2014-04-09 23:42:52

by Allen Andrews

[permalink] [raw]
Subject: [PATCH] nfs-rdma: Fix for FMR leaks

Two memory region leaks iwere found during testing:

1. rpcrdma_buffer_create: While allocating RPCRDMA_FRMR's ib_alloc_fast_reg_mr is called and then ib_alloc_fast_reg_page_list is called. If ib_alloc_fast_reg_page_list returns an error it bails out of the routine dropping the last ib_alloc_fast_reg_mr frmr region creating a memory leak. Added code to dereg the last frmr if ib_alloc_fast_reg_page_list fails.

2. rpcrdma_buffer_destroy: While cleaning up, the routine will only free the MR's on the rb_mws list if there are rb_send_bufs present. However, in rpcrdma_buffer_create while the rb_mws list is being built if one of the MR allocation requests fail after some MR's have been allocated on the rb_mws list the routine never gets to create any rb_send_bufs but instead jumps to the rpcrdma_buffer_destroy routine which will never free the MR's on rb_mws
list because the rb_send_bufs were never created. This leaks all the MR's
on the rb_mws list that were created prior to one of the MR allocations failing.

Issue(2) was seen during testing. Our adapter had a finite number of MR's available and we created enough connections to where we saw an MR allocation failure on our Nth NFS connection request. After the kernel cleaned up the resources it had allocated for the Nth connection we noticed that FMR's had been leaked due to the coding error described above.

Issue(1) was seen during a code review while debugging issue(2).

Signed-off-by: Allen Andrews <[email protected]>
---

net/sunrpc/xprtrdma/verbs.c | 79 ++++++++++++++++++++++++-------------------
1 files changed, 44 insertions(+), 35 deletions(-)

******************************

* _Task to complete_
According to the patch message on FMR leaks in nfs-rdma, during what activity was issue(1) seen?

* _Excerpted data_

******************************

DFT results

crystal & space group & functional & result \\
\hline
CoSn3(PO4)4 & Pm & r²SCAN+U & formation energy per atom -2.11 eV/atom \\
Ti3Sn & Pm-3m & r2SCAN & magnetic moment at the Ti site 1.07 μ_B; magnetic moment at the Sn site -0.06 μ_B \\
InGa3Te4 & P63mc & r²SCAN+rVV10 & ΔE(VB1–VB2) 0.37 eV \\
TiMnSb & Pnma & r2SCAN & electronic DOS at the Fermi energy 0.29 per eV per atom \\
La10Au3As8O10 & I4/m & r2SCAN & average volume per atom 21.2 A^3/atom \\
Tl2Cu2AuBr6 & P-1 & r²SCAN+rVV10 shifted to the HSE06 gap & calculated offset of the absorption onset above the band gap 0.09 eV; optical absorption edge at 10 μm⁻¹ (direct transitions only) 0.93 eV; direct-transition absorption coefficient α(589 nm) 5.7 per μm; photovoltaic efficiency limit of a 0.5 μm film from direct optical transitions 25.7 % \\
Sc4NiRh3 & P4/mmm & r2SCAN & average volume per atom 16.3 A^3/atom \\
CaZr5N6 & C2/m & r2SCAN & n(Zr 4d) per atom summed over filled states 2.4; barycentre of the filled part of the Zr 4d band referenced to the Fermi energy -4.20 eV; n(N 2p) per atom summed over filled states 4.2; barycentre of the filled part of the N 2p band referenced to the Fermi energy -4.79 eV \\
Cs2TlCd2Cl7 & I4/mmm & r²SCAN+rVV10 & calculated smallest same-k valence-to-conduction gap with SOC 3.75 eV \\
V4ZnAl & P4/mmm & r2SCAN & largest sphere-integrated spin magnetic moment 1.24 μ_B \\
Li3CuB3O7 & P-1 & r²SCAN+U & n(Cu 3d) per atom summed over filled states 9.2; occupied Cu 3d band center relative to the valence band maximum -3.14 eV; n(B 2p) per atom summed over filled states 1.1; occupied B 2p band center relative to the valence band maximum -5.07 eV; n(O 2p) per atom summed over filled states 5.1; occupied O 2p band center relative to the valence band maximum -3.29 eV \\
Sr3Te2S & I4/mmm & r²SCAN+rVV10 & Sr–S nearest-neighbor distance 3.03 Å; Sr–Te nearest-neighbor distance 3.24 Å \\
Li2CdUSe4 & P2/m & r2SCAN & volume magnetization μ0M 0.13 T \\
Sn5Sb4As & I4/mmm & r²SCAN+rVV10 & ρλ product along the least favorable axis 12.5 ×10⁻¹⁶ Ω m² \\
Ru2NbSi & P4/mmm & r2SCAN & electric field gradient Vzz at Ru -0.92 ×10²¹ V/m²; ruthenium electric field gradient (EFG) asymmetry parameter 0.00; magnitude of e²qQ/h at the Ru site 10.3 MHz; highest zero-field quadrupole resonance frequency of the Ru nuclei 3.08 MHz; electric field gradient Vzz at Nb 6.62 ×10²¹ V/m²; niobium electric field gradient (EFG) asymmetry parameter 0.00 \\
Lu2PoS2 & Immm & r²SCAN+rVV10 & electric field gradient Vzz at S -0.49 ×10²¹ V/m²; sulfur electric field gradient (EFG) asymmetry parameter 0.22; magnitude of e²qQ/h at the S site 0.825 MHz; highest zero-field quadrupole resonance frequency of the S nuclei 0.416 MHz \\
Simulation summary

When C$_2$SiSn (P3m1) (-1.2% biaxial strain in the (0001) plane) is calculated with MACE-MPA-0 (machine-learned potential), the atomic volume is 13.2 Å3/atom.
Bi8Se7 (space group P-3m1) | r2SCAN+rVV10 | energy of formation -0.34 eV/atom
Sc3InS6 (space group R3) | HSE06 | energy of formation -1.74 eV/atom
Ni2In-type Co2Ge | r2SCAN | energy of formation 0.07 eV/atom
K2AuGa (space group R3m) | r2SCAN+rVV10 | energy of formation -0.19 eV/atom
Sc5C2Cl9 (space group P-1) | r2SCAN | energy of formation -1.98 eV/atom
YZr4N4 (space group Cm) | r2SCAN+rVV10 | energy of formation -1.79 eV/atom
Ba4Pt (space group P2/m) | r2SCAN+rVV10 | energy of formation -0.44 eV/atom
SrRh2B2 (space group Fddd) | PBEsol | energy of formation -0.56 eV/atom
SrPdZn (space group Pnma) | r2SCAN | energy of formation -0.57 eV/atom
Al2GeS (space group I-42d) | HSE06+D3 | energy of formation -0.45 eV/atom
SrCdGa3 (space group I-4m2) | r2SCAN | energy of formation -0.43 eV/atom
SrMn4O8 (space group I4/m) | r2SCAN | energy of formation -2.23 eV/atom
ordered Zr0.5Ti0.5Co2 (space group F-43m) | r2SCAN | energy of formation -0.22 eV/atom
PbTa2O6 (space group Pnma) | r2SCAN | energy of formation -2.77 eV/atom
SrMg5Pt2 (space group Immm) | r2SCAN+rVV10 | energy of formation -0.58 eV/atom
Sb4(CO4)(PO4)3 (space group Cm) | vdW-DF-cx | energy of formation -1.68 eV/atom
ThCCl (space group C2/m) | r2SCAN+D4 | energy of formation -1.48 eV/atom
Cs3(CO3)Cl (space group R-3c) | r2SCAN+rVV10 | energy of formation -1.98 eV/atom
Ca3WO6 (space group P21/c) | HSE06 | energy of formation -2.85 eV/atom; vs observed: formation enthalpy -2930.5 kJ/mol (298 K)
Cu2GeTeS2 (space group Cc) | r2SCAN | energy of formation -0.31 eV/atom
Sr2(O2)F2 (space group C2/m) | r2SCAN | energy of formation -3.15 eV/atom
Cd8Al8Sb7PTe8 (space group P1) | HSEsol | energy of formation -0.39 eV/atom
Sr15SnGe16O48 (space group I4mm) | r2SCANh | energy of formation -2.38 eV/atom
Sr10O(PO4)6 (space group P3) | r2SCAN | energy of formation -3.14 eV/atom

compound, space group, system, functional, remark, result, expt.
cubic SnTe3O8, Ia-3, -, HSEsol, -, ΔH_f -1.22 eV per atom, "formation enthalpy -1613.7 kJ/mol (cubic, 296 K, Knudsen effusion mass spectrometry)"
hexagonal Th3Ca2BAs3, P63/mcm, -, DFT-r2SCAN, -, average volume per atom 24.4 Å³ per atom, -
tetragonal ZnHgRbF6, P42/mmc, -, DFT-r2SCAN, -, net magnetic moment μ 0.00 μB per atom, -
trigonal AuCuAgY3Te6, P3, temperature: 300, DFT-r2SCAN, -, lattice thermal conductivity along [001] at room temperature obtained by solving the BTE with r2SCAN force constants 0.46 W/m-K, -
hexagonal Ta7Cu3O19, P63/m, -, r²SCANh, -, electronic part of the relative permittivity (ε_el) 5.51; lowest optical phonon frequency at Γ 39 cm⁻¹; maximum zone-center phonon frequency with LO-TO splitting 1016 cm⁻¹, -
tetragonal vanadium dioxide, I4/m, "double counting: following, bands: r2scan, kelvin: 600, wavelength: 633", "r²SCAN+DMFT at 600 K with no U on the anions, paramagnetic, from the conductivity under 0.5 eV", "as a metal, which may be false", "ħω_p (DMFT, σ(ω) integrated from 0 to 0.5 eV) 1.32 eV", -
Sr4HgMn2O9, P321, -, r²SCAN+U, -, net magnetic moment μ 0.00 μB per atom, -
rhombohedral Ti2BiAgO6, R3, -, optB86b-vdW, -, crystal density 7.08 g cm⁻³; E_compound − E_competing phases 54 meV/atom, -
tetragonal PtTa2Se2, I4/mmm, -, "r²SCAN, intrinsic part, bands filled at 300 K", -, spin Hall conductivity (r2SCAN) -128 ħ/e S/cm; SHC for spin along the spin-current direction (r2SCAN) 38 ħ/e S/cm, -
In3Sn3RuSi2AsO8, R3m, -, r²SCANh, -, net magnetic moment μ 0.00 μB per atom, -
tetragonal MgSrPF, P4/nmm, -, "r²SCAN with the gap of HSE06, with independent particles", -, "k (film, λ = 248 nm) 1.99; film refractive index at 248 nm 2.87", -
cubic HgMg3S4, P-43m, -, DFT-HSE06, -, net magnetic moment μ 0.00 μB per atom, -
trigonal BiNi2Zr2KSb2, P3m1, -, "r²SCAN, from the elastic constants", -, compressional wave speed in the polycrystal 3.88 km s⁻¹; transverse elastic wave velocity v_t of the polycrystalline material 2.23 km s⁻¹; Debye temperature θ_D calculated from elastic constants 250 K, -
tetragonal AlMoP, P4/nmm, -, DFT-r2SCAN, -, bulk elastic modulus 184 GPa, -
orthorhombic gallium(III) sulfide, Imm2, -, r²SCAN+rVV10, -, net magnetic moment μ 0.00 μB per atom, -
trigonal Ce2CH2, P-3m1, -, r²SCAN+D4, -, crystal density 6.37 g cm⁻³; total density of states (TDOS) at E_F 0.788 per eV per atom, -
orthorhombic Bi2Sr2O7, Imma, -, DFT-r2SCAN, -, ΔH_f -1.88 eV per atom, -
magnesium scandium sulfide thiospinel, -, -, r²SCAN+rVV10, -, average volume per atom 21.4 Å³ per atom, volume 21.43 Å³/atom (diffraction)
tetragonal NiTcSc2 (103), P4/mmm, -, DFT-r2SCAN, -, work function φ 3.65 eV, -
monoclinic TiSc3N3, Cm, -, DFT-r2SCAN, -, ΔH_f -1.81 eV per atom, -
tetragonal ZnPd4IrGe, P4/mmm, -, DFT-r2SCAN, -, average volume per atom 15.3 Å³ per atom, -
triclinic Mn5Zn6Ge3N14, P1, -, DFT-r2SCAN, the magnetic order is undecided, maximum magnetic moment on an individual atom 3.68 μ_B; μ_0M_s 0.00 T, -
orthorhombic NbZrO3N, Pca21, -, DFT-HSE06, -, static dielectric constant ε_0 31.4, -
hexagonal titanium dichloride (0001), P63/mmc, -, r²SCAN+rVV10, -, ionization energy 4.46 eV, -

Compound & Symmetry & System & Method & Remark & Result \\
\hline
cubic perovskite cesium magnesium chloride & - & - & r2SCAN+rVV10 & - & net magnetic moment 0.0 μB/atom \\
BaOs₄Sb₁₂ & Im3̄, No. 204 & - & PBEsol, quasi-harmonic to first order & - & mean linear thermal expansion from 300 to 1000 K by PBEsol 8.3 10⁻⁶/K; mean linear thermal expansion at 300 K by PBEsol 8.0 10⁻⁶/K; mean Grüneisen parameter at 300 K by PBEsol 1.51; thermal pressure coefficient at 300 K by PBEsol 2.55 MPa/K \\
CaMgAg₅ & I4̄m2, No. 119 & - & phonons alone in PBEsol, at 300 K & - & mean free path of electrons at 300 K 20.4 nm \\
RaPt & P6₃/mmc, No. 194 & - & isotropic Eliashberg theory in PBEsol & - & superconducting temperature by isotropic Eliashberg theory 0.0 K \\
Pt₃PbBi₂ & R3̄m, No. 166 & - & r2SCAN+rVV10 & - & formation energy 0.0 eV/atom \\
ScAuGe & P63mc & wavelength: 633, thickness: 10 & PBEsol, for the best-conducting or the mean polarisation & above a zero of ε1 at 0.27 eV that is too damped to count & energy of the lowest plasmon for the best-conducting or the mean polarisation 14.00 eV \\
GaHf2SbTe2 & P-4m2 & - & DFT-PBEsol & - & resistivity at 300 K of a square wire 8 nm wide 88.3 μΩ cm \\
CuNbCl₆ & R3, No. 146 & - & r2SCAN with spin-orbit coupling & - & Rashba coefficient of the conduction edge in r2SCAN 0.09 eV Å; share of the conduction edge's spins on one axis in r2SCAN 94 %; overall share of the conduction edge's spins on one axis in r2SCAN 70 %; valley splitting of the valence edge in r2SCAN 0.000 meV \\
La2SbCl2 & P-3m1 & - & r2SCAN+rVV10, from the Fermi surface & - & mean plasma frequency 2.72 eV \\
1T-PdSe2 & P-3m1 & - & PBEsol with the coupling to phonons & - & Sommerfeld coefficient γ 4.39 mJ/(mol K²) \\
KHgSbSe₃ & P2₁3, No. 198 & - & DFT-r2SCAN & - & density 4.38 g/cm³; energy above competing phases 14 meV/atom; cohesive energy 2.53 eV/atom \\
zinc chloride & I4̄2d, No. 122 & - & DFT-r2SCAN & - & net magnetic moment 0.0 μB/atom \\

{"formula": "Ir(CH2CHCH2)3* + H* -> Ir(CH2CHCH2)2* + CH3CHCH2* on Ir (211)", "xc": "r2SCAN+rVV10//rev-vdW-DF2", "remark": "the same calculation in rev-vdW-DF2 missed its lab check; a much lower path may exist; only an estimate, as no saddle converged", "E_act vs. separately adsorbed reactants [eV]": 1.93}
{"formula": "reaction Al(CH3)3* + CuCl* → Al(CH3)3Cl* + Cu* on Cu(111)", "xc": "rev-vdW-DF2", "remark": "this method missed its lab check; the path may rise further; a lower minimum lies just before the saddle; only an estimate, as no saddle converged; the top lies below the separated reactants or products", "E_act vs. separately adsorbed reactants [eV]": 0.08}
{"formula": "CH2CH* + O* -> CH2C* + OH* on Pt (111)", "xc": "RPBE//rev-vdW-DF2", "E_act vs. separately adsorbed reactants [eV]": 1.38}
{"formula": "reaction MoO2Cl2* + SiH3* → MoO2Cl* + SiH3Cl* on Mo/Si-terminated tetragonal MoSi2(110)", "xc": "RPBE//rev-vdW-DF2", "E_act vs. separately adsorbed reactants [eV]": 0.60}
{"formula": "CH2CHC* + O* -> CHCHC* + OH* on Co (0001)", "xc": "r2SCAN+rVV10//rev-vdW-DF2", "remark": "the same calculation in rev-vdW-DF2 missed its lab check; its magnetic state may differ from rev-vdW-DF2's", "E_act vs. separately adsorbed reactants [eV]": 1.21}
{"formula": "reaction TiCl4* + SiCl3* → TiCl3* + SiCl4* on Si-terminated C49-TiSi2(021) (axes a < c < b)", "xc": "r2SCAN+rVV10//rev-vdW-DF2", "remark": "the same calculation in rev-vdW-DF2 missed its lab check; the path may rise further; only an estimate, as no saddle converged; further bonds break past the saddle", "E_act vs. separately adsorbed reactants [eV]": 0.03}
{"formula": "reaction Rh(acac)* + O* → Rh* + CH3C(O)2CHC(CH3)O* on Rh(111)", "case": "acac: acetylacetonate", "xc": "rev-vdW-DF2", "remark": "this method missed its lab check; the saddle is only one stage's, and another may be higher; DFT didn't follow the whole path", "E_act vs. separately adsorbed reactants [eV]": 1.37}
{"formula": "NH3* + Br* → NH2* + HBr* on Mo(110) predosed to 3.6 Br per nm²", "case": "surface cell area 1.12 nm²", "xc": "optB88-vdW//rev-vdW-DF2", "remark": "the same calculation in rev-vdW-DF2 missed its lab check on clean surfaces' barriers", "E_act vs. separately adsorbed reactants [eV]": 1.83, "ETS − E(separately adsorbed products) [eV]": 0.28}
{"formula": "reaction NiCl2* + Si* → NiCl* + SiCl* on Ni-terminated δ-Ni2Si(100) (axes b < a < c)", "xc": "optB88-vdW//rev-vdW-DF2", "remark": "the same calculation in rev-vdW-DF2 missed its lab check; the surface itself rearranges; the saddle is only one stage's, and another may be higher; DFT didn't follow the whole path", "E_act vs. separately adsorbed reactants [eV]": 0.25}
{"formula": "conversion of adsorbed Al(C2H5)2 and adsorbed TiBr4 into adsorbed Al(C2H5)2Br and adsorbed TiBr3 on Al-terminated Al3Ti(110)", "xc": "optB88-vdW//rev-vdW-DF2", "remark": "the same calculation in rev-vdW-DF2 missed its lab check; the program warned about an electronic state; a reactant or product has no intact minimum", "E_act vs. separately adsorbed reactants [eV]": 0.33}
{"formula": "reaction Ru(EtCp)(dmpd)* + H* → Ru(EtCp)* + Hdmpd* on Ru(0001) precovered with 5.0 H per nm²", "case": "1.59 nm² cell, Hdmpd: 2,4-dimethyl-1,3-pentadiene, dmpd: 2,4-dimethylpentadienyl", "xc": "optB88-vdW//rev-vdW-DF2", "remark": "the same calculation in rev-vdW-DF2 missed its lab check on clean surfaces' barriers; the barrier may be too high, as the path starts above the reactants' lowest state; the search may have missed a lower arrangement of the layer; the barrier may be too low, as DFT didn't follow the whole path; DFT didn't follow the whole path", "E_act vs. separately adsorbed reactants [eV]": 1.16}
{"formula": "the reaction Mo((CH3)3CNH)(NH2)* + H* → Mo(NH2)* + (CH3)3CNH2* on Mo/N-terminated β-Mo2N(001)", "xc": "optB88-vdW//rev-vdW-DF2", "remark": "the same calculation in rev-vdW-DF2 missed its lab check; the program warned about an electronic state; only an estimate, as no saddle converged", "E_act vs. separately adsorbed reactants [eV]": 1.83}
{"formula": "the reaction Al(CH3CH(CH2)CH3)3I* + Cu* → Al(CH3CH(CH2)CH3)2I* + Cu(CH3CH(CH2)CH3)* on Al-terminated θ-CuAl2(001)", "xc": "rev-vdW-DF2", "remark": "this method missed its lab check; the surface itself rearranges; the saddle is only one stage's, and another may be higher; DFT didn't follow the whole path; the saddle is mainly another motion than the bond's breaking", "E_act vs. separately adsorbed reactants [eV]": 0.48}
{"formula": "CHCHCCHCH* + O* -> CHCHCCHC* + OH* on Ni (111)", "xc": "optB88-vdW//rev-vdW-DF2", "remark": "the same calculation in rev-vdW-DF2 missed its lab check", "E_act vs. separately adsorbed reactants [eV]": 1.57}
{"formula": "conversion of adsorbed Al(CH3)2BrCl and adsorbed TaBr4 into adsorbed Ta(CH3)Br4 and adsorbed Al(CH3)BrCl on Al-terminated Al3Ta(110)", "xc": "rev-vdW-DF2", "remark": "this method missed its lab check; only an estimate, as no saddle converged", "E_act vs. separately adsorbed reactants [eV]": 1.86}
{"formula": "reaction of Al(N(CH3)2)2* with RuCl2(CO)3* to form Al(N(CH3)2)2Cl* and RuCl(CO)3* on Al-terminated RuAl(100)", "xc": "optB88-vdW//rev-vdW-DF2", "remark": "the same calculation in rev-vdW-DF2 missed its lab check; close to its periodic image, so may depend on the cell's size; a lower path, on which other bonds change too, may exist; a lower minimum lies just before the saddle", "E_act vs. separately adsorbed reactants [eV]": 0.13}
Calculated properties

When CTi2 (space group P-3m1) is calculated with r2SCAN, the formation energy is -0.75 eV/atom. When Ti4CuHg3 (space group I4/mmm) is calculated with r2SCAN, the volume is 17.5 Å³/atom. When Cd2MgSSeTe (space group Cm) is calculated with PBEsol, the shear modulus (Hill average) is 15.03 GPa, the Young's modulus (Hill average) is 40.90 GPa, the Poisson's ratio (Hill average) is 0.360, the longitudinal speed of sound in a polycrystal is 3.794 km/s and the transverse speed of sound in a polycrystal is 1.772 km/s. When Al3Ga2Hf (space group P-4m2) is calculated with LDA, the volume is 17.2 Å³/atom. We ran HSE06+D3 on Al2TeS4 (space group C2/m) and found that its lowest optical phonon at the zone centre (negative if imaginary) is -33.94 cm⁻¹. When VTaNbC3 (space group P-3m1) (on the lattice of TiTaNbC3) is calculated with PBEsol, the calculated band gap is 0.00 eV. We ran PET-OMAD-S (machine-learned potential) on ordered In2.5Ga0.5S4 (space group I-4) (-1% uniaxial strain along [110]) (remark: without LO-TO splitting) and found that its highest zone-center phonon is 325 cm-1. Experiment gives unstrained Ag2CdS4Si (Pmn21) a band gap of 2.56 eV (powder, diffuse reflectance). When Ag2CdS4Si (space group Pmn21) (+2.4% biaxial strain in the (010) plane, other dimensions held) is calculated with HSE06, the calculated smallest direct gap is 2.119 eV. When Al2InTe3 (space group C2/m) is calculated with HSE06+D3(BJ), the formation energy is -0.38 eV/atom. We ran PET-MAD-S 1.6 (machine-learned potential) on Nb2Si2W (space group P4/mbm) (remark: without LO-TO splitting) and found that its highest zone-center phonon is 431 cm-1. We ran vdW-DF-cx on wolframite-type scandium tantalate (-3% uniaxial strain along [010]) and found that its energy relative to the unstrained cell is 4.955 meV/atom and its uniaxial stress, positive in tension is -4.598 GPa. When LuFClI (space group R3m) is calculated with SG4 (remark: doubtful: it includes the strain energy of another functional's geometry), the formation energy is -2.47 eV/atom. We ran HSE06 on AuCs5O2S (space group P4/mmm) and found that its density is 4.617 g/cm³, its mean distance to the nearest neighbour is 2.721 Å, its lattice constant a is 5.867 Å, its lattice constant c is 9.671 Å and its mean distance from the S site to its 12 nearest neighbours is 3.927 Å. We ran HSE06 on Ge3Y (space group Pm-3m) and found that its lowest optical phonon at the zone centre (negative if imaginary) is -27.58 cm⁻¹. When Ba3S6Ti2 (space group I4/mmm) is calculated with optB88-vdW, the magnetic moment is 0.07 μB/atom. We ran evGW@r2SCAN on O6Sb2SnSr (space group R3) (+4.5% uniaxial strain along [0001]) and found that its calculated smallest direct gap is 5.503 eV. When PtV (space group P4/mmm) is calculated with LDA (VWN), the density of states within about 0.2 eV of the Fermi level is 0.718 states/eV per atom and the mean Fermi velocity is 4.479 10⁵ m/s. We ran PET-OMAD-S (machine-learned potential) on Ba2PdSr3 (space group Immm) (-1.6% biaxial strain in the (001) plane) and found that its lowest optical phonon at the zone centre (negative if imaginary) is 28.61 cm⁻¹. When unstrained GeO2 (P42/mnm) is measured, the volume is 9.23 Å³/atom (diffraction). We ran LAK on alpha-PbO2-type germania (+1.5% biaxial strain in the (001) plane) and found that its volume is 9.5 Å³/atom. When CGe3PbSi3 (space group R3m) is calculated with PBEsol, the formation energy is 0.31 eV/atom. When SrPtH4 (space group Immm) is calculated with r2SCAN, the lattice constant a is 4.238 Å, the lattice constant b is 4.932 Å, the lattice constant c is 7.075 Å, the density is 6.439 g/cm³, the mean distance to the nearest neighbour is 1.810 Å and the mean distance from Pt to its 4 nearest neighbours is 1.637 Å. When CoAl3 (space group P4/mmm) is calculated with PBEsol, the volume is 13.9 Å³/atom. We ran SevenNet-0 (machine-learned potential) on MoP4TaW2 (space group C2) and found that its shear modulus (Hill average) is 61.93 GPa, its Young's modulus (Hill average) is 169.6 GPa, its Poisson's ratio (Hill average) is 0.369, its longitudinal speed of sound in a polycrystal is 5.282 km/s, its transverse speed of sound in a polycrystal is 2.403 km/s and its elastic Debye temperature is 327.9 K. We ran HSE06 on β-rubidium silanide and found that its lattice constant a is 4.979 Å, its density is 2.060 g/cm³, its mean distance to the nearest neighbour is 1.826 Å, its β of the conventional cell is 109.5 ° and its mean distance from Si to its 3 nearest neighbours is 1.540 Å.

******************************

* _Worked solution_
A code review while debugging issue(2).